Combining Answers from
heterogeneous Web Documents
for Question Answering
Abstract. Currently, the information of the World Wide Web is mainly accessed with search engines. Recent studies showed that the usual keyword-in-context lists are not always the best choice for presenting the results. Additionally, an increasing amount of people uses search engines, without knowing how to formulate good queries. This master thesis therefore describes the design and implementation of a question answering system that generates a summarized answer for open-domain natural language queries. The system aims to increase the quality of existing systems by using heterogeneous documents from Wikipedia, Yahoo! Answers and Frequently Asked Questions.

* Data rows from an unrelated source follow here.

DFT results

Q: What does HSE give for orthorhombic GeAsS (Pnna)?
A: The theoretical smallest direct gap is 2.77 eV and the theoretical energy gap including spin-orbit interaction is 2.58 eV.

Q: What does r2SCAN+U+rVV10 give for monoclinic KCuCrCl6 (C2)?
A: The theoretical smallest direct gap is 0.92 eV.

Task: estimate the HSE result for RhGeSe (P21).
Answer: theoretical smallest direct gap 0.97 eV and theoretical energy gap including spin-orbit interaction 0.67 eV

Task: estimate the r2SCAN+rVV10 result for C13H14N2O6S (P-1).
Answer: theoretical smallest direct gap 3.57 eV

Q: What does GW (G0W0@r2SCAN) give for Mg2SnSiP4 (I-4)?
A: The theoretical smallest direct gap is 2.57 eV, the quasiparticle residue at the top of the valence band is 0.76, the quasiparticle weight at the conduction band minimum is 0.79, the theoretical energy gap including spin-orbit interaction is 2.56 eV and the theoretical lowest direct energy gap with spin–orbit effects is 2.56 eV.

Task: estimate the HSE result for tetragonal HfZr3O8 (I-42m).
Answer: theoretical smallest direct gap 5.88 eV, theoretical energy gap including spin-orbit interaction 5.83 eV and theoretical lowest direct energy gap with spin–orbit effects 5.88 eV

Task: estimate the HSE result for orthorhombic C4H24B2MgN4 (P2_12_12).
Answer: theoretical smallest direct gap 7.66 eV and theoretical energy gap including spin-orbit interaction 7.60 eV

Q: What does HSE give for CsNaAg2Po2 (P-3m1)?
A: The theoretical smallest direct gap is 0.63 eV and the theoretical energy gap including spin-orbit interaction is 0.00 eV.

Task: estimate the HSE result for Pd2P2O7 (C2/m).
Answer: theoretical smallest direct gap 2.77 eV and theoretical energy gap including spin-orbit interaction 2.77 eV

Q: What does r2SCAN+rVV10 give for monoclinic NaTlLaCl5 (C2/c)?
A: The theoretical smallest direct gap is 4.56 eV and the theoretical energy gap including spin-orbit interaction is 4.40 eV.

Q: What does HSE give for C12H7Br2N (P21)?
A: The theoretical smallest direct gap is 3.67 eV and the theoretical energy gap including spin-orbit interaction is 3.61 eV.

Task: estimate the HSE result for trigonal Cs2NaCrBr6 (P-3m1).
Answer: theoretical smallest direct gap 3.19 eV

Task: estimate the HSE result for Fe2SnBr8 (C2/m).
Answer: theoretical smallest direct gap 1.91 eV and theoretical energy gap including spin-orbit interaction 1.90 eV

Task: estimate the r2SCAN+rVV10 result for C14H18O8 (P21).
Answer: theoretical smallest direct gap 5.17 eV

Task: estimate the HSE result for orthorhombic Cs2PaS3 (Cmcm).
Answer: theoretical smallest direct gap 1.89 eV

Q: What does GW (G0W0@r2SCAN) give for monoclinic TiGeO4 (P2_1/c)?
A: The theoretical smallest direct gap is 3.48 eV, the quasiparticle residue at the top of the valence band is 0.74, the quasiparticle weight at the conduction band minimum is 0.75, the theoretical energy gap including spin-orbit interaction is 3.48 eV and the theoretical lowest direct energy gap with spin–orbit effects is 3.48 eV.

Q: What does HSE give for rhombohedral TlCaSCl (R3m)?
A: The theoretical smallest direct gap is 3.85 eV, the theoretical energy gap including spin-orbit interaction is 3.14 eV and the theoretical lowest direct energy gap with spin–orbit effects is 3.73 eV.

Q: What does r2SCAN+rVV10 give for orthorhombic Bi3GaS6 (Cmc2_1)?
A: The theoretical smallest direct gap is 1.90 eV and the theoretical energy gap including spin-orbit interaction is 1.21 eV.

Task: estimate the HSE result for monoclinic Li3In(PO4)2 (C2/m).
Answer: theoretical smallest direct gap 5.77 eV and theoretical energy gap including spin-orbit interaction 5.59 eV

Task: estimate the HSE result for triclinic C46H26Cl6 (P-1).
Answer: theoretical smallest direct gap 0.43 eV, theoretical energy gap including spin-orbit interaction 0.43 eV and theoretical lowest direct energy gap with spin–orbit effects 0.43 eV

Q: What does HSE give for orthorhombic EuUO3 (Pnma)?
A: The theoretical smallest direct gap is 2.09 eV.

Task: estimate the HSE result for monoclinic Tl2Ca2PuO6 (C2/m).
Answer: theoretical smallest direct gap 2.33 eV

Task: estimate the HSE result for triclinic C8H26Br6O4S4Te (P-1).
Answer: theoretical smallest direct gap 3.42 eV, theoretical energy gap including spin-orbit interaction 3.06 eV and theoretical lowest direct energy gap with spin–orbit effects 3.09 eV

Task: estimate the r2SCAN+rVV10 result for trigonal RbKSeS (P3m1).
Answer: theoretical smallest direct gap 1.69 eV

Task: estimate the GW (G0W0@r2SCAN) result for orthorhombic Cs(NH3)NH2 (Pnma).
Answer: theoretical smallest direct gap 5.29 eV, quasiparticle residue at the top of the valence band 0.78, quasiparticle weight at the conduction band minimum 0.86, theoretical energy gap including spin-orbit interaction 5.28 eV and theoretical lowest direct energy gap with spin–orbit effects 5.30 eV

Task: estimate the r²SCAN result for trigonal SrBe2As2 (P-3m1).
Answer: theoretical smallest direct gap 1.44 eV

Task: estimate the HSE result for monoclinic SrPmAgTe3 (P2_1/m) (remark: 4f levels left out).
Answer: theoretical smallest direct gap 1.22 eV, theoretical energy gap including spin-orbit interaction 0.99 eV and theoretical lowest direct energy gap with spin–orbit effects 1.07 eV

Q: What does HSE give for CoVO3 (P-1)?
A: The theoretical smallest direct gap is 2.76 eV.

Task: estimate the HSE result for PbCuF6 (P-1).
Answer: theoretical smallest direct gap 2.84 eV

Task: estimate the HSE result for Rb2Ni2UTe4 (P-1).
Answer: theoretical smallest direct gap 1.45 eV

Task: estimate the HSE result for Li2SrMnCl8 (P-1).
Answer: theoretical smallest direct gap 1.75 eV

Task: estimate the HSE result for rhombohedral Li2SrMnBr6 (R3).
Answer: theoretical smallest direct gap 5.17 eV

Three main tasks have been identified: The first is passage extraction, which relies on semantic similarity and Hidden Markov Models for identifying irrelevant passages. Passage extraction obtains an average precision of 98% and recall of 81%. The second task calculates different clusterings for assigning a topic to each document. The best results have been found by combining k-means and Newman’s community clustering, which results in an average clustering purity of 88%. The final step combines three different rankings and selects the top ranked sentences for composing the summary. Besides the textual summary that is particularly useful for answering definition questions, a list of frequent n-grams and URLs is created to support also factoid and list questions. While working with heterogeneous data, combining different approaches has been observed to be crucial for benefiting from the individual advantages and alleviate differences in format, length, style, focus, relevance as well as problems of ambiguity and redundancy within the documents.
An evaluation of the resulting summaries has been done by comparing the system’s ROUGE scores with the two systems MEAD and START. User-generated answers from ask.com and Answerbag are used as a reference corpus. The evaluation shows that the system obtains the highest F-measure scores and leads to overall useful summaries. A t-test showed that the system’s ROUGE score improvements are significant.